NIPS 2017
Mon Dec 4th through Sat the 9th, 2017 at Long Beach Convention Center
Paper ID:753
Title:Learning the Morphology of Brain Signals Using Alpha-Stable Convolutional Sparse Coding

Reviewer 1


		
In this paper, the authors propose a novel probabilistic convolutional sparse coding model (alpha-stable CSC) for learning shift-invariant atoms from raw neural signals. They propose an inference strategy based on Monte Carlo EM to deal efficiently with heavy tailed noise and take into account the polarity of neural activations with a positivity constraint. The formulation allows the use of fast quasi-Newton methods for the M-step which outperform previously proposed state-of-the-art ADMM based algorithms. The experiment results on LFP data demonstrate that such algorithms can be robust to the presence of transient artifacts in data and reveal insights on neural time-series without supervision. The main contribution of this study is extending a general (alpha-stable distribution) framework, comparing to the Gaussian distribution. From experiment point of view, the proposed approach is very useful. However, there are a few comments and suggestions for the authors to consider: (1) Figure 1(a) only demonstrates the PDFs of alpha-stable distributions characterized by alpha and beta. Please try to describe the characters of the scale parameter and location parameter. (2) As written in the paper, “As an important special case of the alpha-stable distributions, we obtain the Gaussian distribution when alpha= 2 and beta = 0”, the authors emphasize that the current CSC models might be limited as they consider an L2 reconstruction error. While the extending model is more robust to corrupted data than the Gaussian models. However, I wonder if the experiments should include Gaussian Mixture Model as a fair comparison. (3) How to determine the parameters (i.e., lambda, N, T, L, K), respectively, in synthetic and LEP data experiments?

Reviewer 2


		
The paper proposes a probabilistic variant of Convolutional Sparse Coding using alpha Stable distributions. Overall the paper is well written, and the method appears to be novel.
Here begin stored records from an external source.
With PBEsol+DMFT at 600 K with a fixed double counting, paramagnetic, we obtain for TiMoGe (titanium molybdenum germanide) (space group Pnma) (double counting: fixed, bands: pbesol, kelvin: 600) a paramagnet's gap by DMFT of 0.0 eV, a mass enhancement by DMFT of 1.16, an electronic heat capacity coefficient γ by DMFT, per formula unit of 4.4 mJ/(mol K²), a lasting local moment by DMFT of 0.07 μB and an instantaneous local moment by DMFT of 1.736 μB.
Calculations on intermetallic ZrTiCu (space group I4mm) with PBEsol+DMFT at 600 K with a fixed double counting, paramagnetic yield a paramagnet's gap by DMFT of 0.0 eV, a mass enhancement by DMFT of 1.09, an electronic heat capacity coefficient γ by DMFT, per formula unit of 4.2 mJ/(mol K²), a largest instantaneous local moment along one axis by DMFT of 1.65 μB and a paramagnet's largest lasting local moment along one axis by DMFT of 0.10 μB.
With PBEsol+DMFT at 600 K with a fixed double counting, paramagnetic, we obtain for MnAlGe (manganese aluminum germanide) (space group Fdd2) (double counting: fixed, bands: pbesol, kelvin: 600) a paramagnet's gap by DMFT of 0.2 eV, a paramagnet's largest lasting local moment along one axis by DMFT of 0.43 μB and a largest instantaneous local moment along one axis by DMFT of 2.11 μB. As measured, MnAlGe (P4/nmm) has a band gap of 0 eV (metallic, no gap).
Calculations on Sc2Tc3Fe (space group P63/mmc) with r2SCAN+DMFT at 600 K with a fixed double counting, paramagnetic yield a paramagnet's gap by DMFT of 0.0 eV, a largest instantaneous local moment along one axis by DMFT of 2.02 μB and a paramagnet's largest lasting local moment along one axis by DMFT of 0.91 μB.
With PBEsol+DMFT at 600 K with a fixed double counting, paramagnetic, we obtain for tau-AlMn (space group P4/mmm) a paramagnet's gap by DMFT of 0.0 eV, an instantaneous local moment by DMFT of 2.992 μB and a lasting local moment by DMFT of 2.60 μB.
Calculations on NbMnSi (space group P-62m) with PBEsol+DMFT at 600 K with a fixed double counting, paramagnetic yield a paramagnet's gap by DMFT of 0.0 eV, a mass enhancement by DMFT of 3.02, an electronic heat capacity coefficient γ by DMFT, per formula unit of 25.4 mJ/(mol K²), an instantaneous local moment by DMFT of 2.43 μB and a lasting local moment by DMFT of 1.51 μB.
Calculations on W5Mn4Ru (space group P4/mmm) (double counting: fixed, bands: r2scan, kelvin: 600) with r2SCAN+DMFT at 600 K with a fixed double counting, paramagnetic yield a paramagnet's gap by DMFT of 0.0 eV, a mass enhancement by DMFT of 1.34, an electronic heat capacity coefficient γ by DMFT, per formula unit of 37.4 mJ/(mol K²), a paramagnet's largest lasting local moment along one axis by DMFT of 0.50 μB and a largest instantaneous local moment along one axis by DMFT of 1.92 μB.
Calculations on YNiAl (space group P-62m) with r2SCAN+DMFT at 600 K with a fixed double counting, paramagnetic yield a paramagnet's gap by DMFT of 0.0 eV, a mass enhancement by DMFT of 1.10, an electronic heat capacity coefficient γ by DMFT, per formula unit of 5.9 mJ/(mol K²), a largest instantaneous local moment along one axis by DMFT of 0.97 μB and a paramagnet's largest lasting local moment along one axis by DMFT of 0.00 μB.
Calculations on intermetallic Sm3CoGa2 (space group Pnma) with PBEsol+DMFT at 600 K with a fixed double counting, paramagnetic (remark: 4f levels left out; 4f moments left out) yield a paramagnet's gap by DMFT of 0.0 eV, a mass enhancement by DMFT of 1.12, an electronic heat capacity coefficient γ by DMFT, per formula unit of 17.1 mJ/(mol K²), an instantaneous local moment by DMFT of 1.499 μB and a lasting local moment by DMFT of 0.23 μB.
With PBEsol+DMFT at 600 K with a fixed double counting, paramagnetic, we obtain for intermetallic HfMn2 (space group P63/mmc) a paramagnet's gap by DMFT of 0.0 eV, a mass enhancement by DMFT of 2.72, an electronic heat capacity coefficient γ by DMFT, per formula unit of 35.2 mJ/(mol K²), a largest instantaneous local moment along one axis by DMFT of 2.57 μB and a paramagnet's largest lasting local moment along one axis by DMFT of 1.49 μB.
Calculations on intermetallic Mn2FeGa (space group Imm2) with r2SCAN+DMFT at 600 K with a fixed double counting, paramagnetic yield a paramagnet's gap by DMFT of 0.0 eV, a largest instantaneous local moment along one axis by DMFT of 3.03 μB and a paramagnet's largest lasting local moment along one axis by DMFT of 2.58 μB.
Calculations on Fe4AlGe (iron aluminum germanide) (space group P3m1) (double counting: fixed, bands: r2scan, kelvin: 600) with r2SCAN+DMFT at 600 K with a fixed double counting, paramagnetic yield a paramagnet's gap by DMFT of 0.0 eV, a paramagnet's largest lasting local moment along one axis by DMFT of 2.30 μB and a largest instantaneous local moment along one axis by DMFT of 2.62 μB.
With PBEsol+DMFT at 600 K with a fixed double counting, paramagnetic, we obtain for intermetallic Mn2Ga3 (space group I4/mmm) a paramagnet's gap by DMFT of 0.0 eV, a largest instantaneous local moment along one axis by DMFT of 3.22 μB and a paramagnet's largest lasting local moment along one axis by DMFT of 2.92 μB.
Calculations on Ba2Ru3O10 (barium ruthenium oxide) (space group C2/m) (double counting: following, bands: r2scan, kelvin: 600) with r2SCAN+DMFT at 600 K, paramagnetic yield a paramagnet's gap by DMFT of 0.0 eV, a paramagnet's largest lasting local moment along one axis by DMFT of 1.89 μB and a largest instantaneous local moment along one axis by DMFT of 2.36 μB.
Calculations on YTiSi (yttrium titanium silicide) (space group P4/nmm) with r2SCAN+DMFT at 600 K with a fixed double counting, paramagnetic yield a paramagnet's gap by DMFT of 0.0 eV, a mass enhancement by DMFT of 1.20, an electronic heat capacity coefficient γ by DMFT, per formula unit of 9.2 mJ/(mol K²), an instantaneous local moment by DMFT of 1.624 μB and a lasting local moment by DMFT of 0.28 μB.
With r2SCAN+DMFT at 600 K with a fixed double counting, paramagnetic, we obtain for Mn3Co4Ge (manganese cobalt germanide) (space group I4/mmm) a paramagnet's gap by DMFT of 0.0 eV, a largest instantaneous local moment along one axis by DMFT of 3.52 μB and a paramagnet's largest lasting local moment along one axis by DMFT of 3.31 μB.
With DFT-r2SCAN, we obtain for Cu2GaSeS2 (space group Cc) an elastic constant C11 of 128 GPa, an elastic constant C12 of 59.8 GPa, an elastic constant C13 of 54.9 GPa, an elastic constant C22 of 134 GPa, an elastic constant C23 of 50.3 GPa and an elastic constant C33 of 137 GPa.
With DFT-r2SCAN, we obtain for I2O5 (space group P2_1/c) an elastic constant C11 of 60.9 GPa, an elastic constant C12 of 20.8 GPa, an elastic constant C13 of 14.4 GPa, an elastic constant C22 of 45.5 GPa, an elastic constant C23 of 10.5 GPa and an elastic constant C33 of 36.7 GPa.
Calculations on Ca2NiC2 (space group C2/c) with DFT-r2SCAN yield an elastic constant C46 of -10.5 GPa.
Calculations on Ge2Mg2Ni (space group C2/m) with DFT-r2SCAN yield an elastic constant C46 of 8.4 GPa.
With r2SCAN+U, we obtain for AgFeO6Si2 (space group C2/c) an elastic constant C44 of 55.5 GPa, an elastic constant C55 of 50.4 GPa, an elastic constant C66 of 65.8 GPa, an elastic constant C15 of 18.8 GPa, an elastic constant C25 of 14.8 GPa and an elastic constant C35 of 7.2 GPa.
With r2SCAN+rVV10, we obtain for C16H20Gd2O20S2 (space group P-1) an elastic constant C11 of 45.9 GPa, an elastic constant C12 of 21.6 GPa, an elastic constant C13 of 13.8 GPa, an elastic constant C22 of 68.7 GPa, an elastic constant C23 of 22.3 GPa and an elastic constant C33 of 44.6 GPa.
With DFT-r2SCAN, we obtain for Ca4MgAl2Si3O14 (space group P1) an elastic constant C44 of 68.5 GPa, an elastic constant C55 of 34.0 GPa, an elastic constant C66 of 30.1 GPa, an elastic constant C14 of -0.1 GPa, an elastic constant C15 of 1.7 GPa and an elastic constant C16 of -2.4 GPa.
With r2SCAN+rVV10, we obtain for CrRbSe4Sn (space group Pm) an elastic constant C11 of 88.2 GPa, an elastic constant C12 of 25.0 GPa, an elastic constant C13 of 11.3 GPa, an elastic constant C22 of 88.8 GPa, an elastic constant C23 of 12.2 GPa and an elastic constant C33 of 43.2 GPa.
Calculations on Fe(H2PO4)2·2H2O (space group P2_1/c) with r2SCAN+U+rVV10 yield an elastic constant C44 of 37.6 GPa, an elastic constant C55 of 25.1 GPa, an elastic constant C66 of 23.6 GPa, an elastic constant C15 of -12.3 GPa, an elastic constant C25 of -6.6 GPa and an elastic constant C35 of -19.0 GPa.
With r2SCAN+rVV10, we obtain for C18H32Cl2N12O4Zn (space group P-1) an elastic constant C24 of -0.9 GPa, an elastic constant C25 of -2.8 GPa, an elastic constant C26 of -1.1 GPa, an elastic constant C34 of -0.4 GPa, an elastic constant C35 of -0.9 GPa and an elastic constant C36 of -0.7 GPa.
With DFT-r2SCAN, we obtain for Cu3Hf2In2Ni (space group P3m1) an elastic constant C11 of 227 GPa, an elastic constant C12 of 112 GPa, an elastic constant C13 of 83.7 GPa, an elastic constant C33 of 236 GPa, an elastic constant C44 of 62.6 GPa and an elastic constant C14 of 10.7 GPa.
With r2SCAN+rVV10, we obtain for C5H4AgF3N2O3S (space group C2/c) an elastic constant C11 of 17.1 GPa, an elastic constant C12 of 11.0 GPa, an elastic constant C13 of 8.3 GPa, an elastic constant C22 of 23.9 GPa, an elastic constant C23 of 15.6 GPa and an elastic constant C33 of 29.6 GPa.
With DFT-r2SCAN, we obtain for Ba2Cd2Cu2S5 (space group C2/m) an elastic constant C46 of 1.7 GPa.
Calculations on AuC2La2 (space group C2/c) with DFT-r2SCAN (remark: elastically unstable) yield an elastic constant C11 of 99.2 GPa, an elastic constant C12 of 62.6 GPa, an elastic constant C13 of 56.1 GPa, an elastic constant C22 of 92.5 GPa, an elastic constant C23 of 35.6 GPa and an elastic constant C33 of 96.2 GPa.
With DFT-r2SCAN, we obtain for In4Mg5 (space group I4/mmm) an elastic constant C11 of 56.8 GPa, an elastic constant C12 of 48.4 GPa, an elastic constant C13 of 32.7 GPa, an elastic constant C33 of 68.7 GPa, an elastic constant C44 of 12.9 GPa and an elastic constant C66 of 15.9 GPa.
Calculations on CrS6Zr3 (space group R-3) with DFT-r2SCAN yield an elastic constant C15 of -5.6 GPa.
With r2SCAN+rVV10, we obtain for ZrNb2Te6 (space group C2/m) an elastic constant C44 of 30.0 GPa, an elastic constant C55 of 20.2 GPa, an elastic constant C66 of 29.2 GPa, an elastic constant C15 of 1.7 GPa, an elastic constant C25 of 4.5 GPa and an elastic constant C35 of 17.1 GPa.
With r2SCAN+rVV10, we obtain for Cr3MnTe8 (space group R-3m) an elastic constant C11 of 67.0 GPa, an elastic constant C12 of 22.4 GPa, an elastic constant C13 of 22.0 GPa, an elastic constant C33 of 44.5 GPa, an elastic constant C44 of 5.6 GPa and an elastic constant C14 of -0.7 GPa.
With DFT-r2SCAN, we obtain for BaPd3Si2 (space group C2/m) an elastic constant C46 of -0.1 GPa.
Calculations on Ho2O3 (space group P-3m1) with DFT-r2SCAN yield an elastic constant C11 of 279 GPa, an elastic constant C12 of 158 GPa, an elastic constant C13 of 108 GPa, an elastic constant C33 of 193 GPa, an elastic constant C44 of 92.5 GPa and an elastic constant C14 of 55.2 GPa.
With DFT-r2SCAN, we obtain for HgO3Te (space group P-1) an elastic constant C24 of 4.7 GPa, an elastic constant C25 of 2.6 GPa, an elastic constant C26 of -0.6 GPa, an elastic constant C34 of 1.4 GPa, an elastic constant C35 of -1.3 GPa and an elastic constant C36 of 0.7 GPa.
With DFT-r2SCAN, we obtain for NiAuSe4 (space group P2/m) an elastic constant C44 of 40.9 GPa, an elastic constant C55 of 24.4 GPa, an elastic constant C66 of 23.3 GPa, an elastic constant C15 of -4.0 GPa, an elastic constant C25 of 18.7 GPa and an elastic constant C35 of 10.9 GPa.
With DFT-r2SCAN, we obtain for BiO2Sm2 (space group I4/mmm) an elastic constant C11 of 136 GPa, an elastic constant C12 of 65.7 GPa, an elastic constant C13 of 37.2 GPa, an elastic constant C33 of 112 GPa, an elastic constant C44 of 24.1 GPa and an elastic constant C66 of 55.3 GPa.
With r2SCAN+U, we obtain for CaFeLaMnO6 (space group Pc) an elastic constant C11 of 318 GPa, an elastic constant C12 of 127 GPa, an elastic constant C13 of 137 GPa, an elastic constant C22 of 295 GPa, an elastic constant C23 of 113 GPa and an elastic constant C33 of 311 GPa.
Calculations on CoSc2Si2 (space group C2/m) with DFT-r2SCAN yield an elastic constant C46 of -0.4 GPa.
Calculations on Th(C2O4)2·4H2O (space group C2/c) with r2SCAN+rVV10 yield an elastic constant C11 of 74.1 GPa, an elastic constant C12 of 21.1 GPa, an elastic constant C13 of 43.9 GPa, an elastic constant C22 of 35.1 GPa, an elastic constant C23 of 23.0 GPa and an elastic constant C33 of 66.8 GPa.
With DFT-r2SCAN, we obtain for Ge3InSr2Zn4 (space group P-4m2) an elastic constant C11 of 102 GPa, an elastic constant C12 of 42.3 GPa, an elastic constant C13 of 36.0 GPa, an elastic constant C33 of 124 GPa, an elastic constant C44 of 32.4 GPa and an elastic constant C66 of 37.4 GPa.
With r2SCAN+U, we obtain for FeO12Sb4 (space group P1) an elastic constant C11 of 202 GPa, an elastic constant C12 of 95.1 GPa, an elastic constant C13 of 37.7 GPa, an elastic constant C22 of 224 GPa, an elastic constant C23 of 53.9 GPa and an elastic constant C33 of 287 GPa.
Calculations on Ba4Ca5Sr4 (space group I4/m) with DFT-r2SCAN yield an elastic constant C16 of -0.1 GPa.
Calculations on B2BaIrRu (space group I-4m2) with DFT-r2SCAN yield an elastic constant C11 of 208 GPa, an elastic constant C12 of 39.0 GPa, an elastic constant C13 of 68.0 GPa, an elastic constant C33 of 121 GPa, an elastic constant C44 of 21.7 GPa and an elastic constant C66 of 123 GPa.
With DFT-r2SCAN, we obtain for CaF4H2 (space group Fddd) an elastic constant C11 of 131 GPa, an elastic constant C12 of 71.4 GPa, an elastic constant C13 of 32.9 GPa, an elastic constant C22 of 101 GPa, an elastic constant C23 of 43.7 GPa and an elastic constant C33 of 65.6 GPa.
With DFT-r2SCAN, we obtain for C2Hf3In2V (space group P3m1) an elastic constant C11 of 273 GPa, an elastic constant C12 of 63.3 GPa, an elastic constant C13 of 62.0 GPa, an elastic constant C33 of 256 GPa, an elastic constant C44 of 91.5 GPa and an elastic constant C14 of 2.0 GPa.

The authors develop an EM approach to solving the problem, where the E step corresponds to finding the distributional parameters and an M step that corresponds to standard (non-probabilistic) CSC. This appears to improve robustness. Another plus for this paper is that source code has been provided. - L62: "l2 reconstruction error, which corresponds to assuming an additive Gaussian noise distribution". I don't think this is true: l2 reconstruction error corresponds to a Gaussian likelihood. A Gaussian noise distribution corresponds to a l2 regulariser - L115-7: "It is easy to verify that the MAP estimate for this probabilistic model, i.e. maxd,z log p(d, z|x), is identical to the original optimization problem defined in (1)." I've Not come across the 1 norm being the MAP estimate of the exponential distribution before (normally Laplace (double exponential)). Could you explain how this is the case? - eq 3: Should mention that only symmetric stable distributions are being considered - L139-140: "It can be easily shown that both formulations of the CSC model are identical by marginalizing the joint distribution". Not immediately obvious - can this be included in the supplemental? - L157 not obvious where the weights come from

Reviewer 3


		
The paper presents a new sparse coding method by using alpha-stable sampling distributions (instead of Gaussians) when sampling convolutional sparse codes. This proposed model is shown to approximate the heavy-tailed neural data distributions. A sampling based inference algorithm is presented and evaluated on neural time-series data. All told this is a good contribution. The necessity of modeling heavy-tailed data and noise is critical in neuroscience applications where, in certain cases, these tails contain the discriminatory signals among different groups/subsets/classes of the data. Below are some pointers to improve the paper. 1. The authors propose a EM and MH based sampling learning/inference for the proposed model. However, CSC can be posed as efficient bi-convex problem which gives guarantees (unlike the EM-style local minima). Does the proposed model entail a more biconvex type learning? If not, this needs to explained clearly (and related work needs to be improved). If so, then why is that modeling not considered? Does taking the sampling route tie-up to some properties of alpha-stable distributions? These modeling aspects needs to be explained. 2. It seems that the influence/choice of alpha is not explicit in the sampling scheme. Since the basis of the paper is that alpha is not going to be equal to 2 (i.e., gaussian is not the correct choice), some evaluations justifying this in practice needs to be reported (e.g., estimating the alpha that gave rise to the correct bases from Fig 5; beyond simply setting it to some fixed value like 1.2). More generally influence of all hyper-parameters needs to be addressed.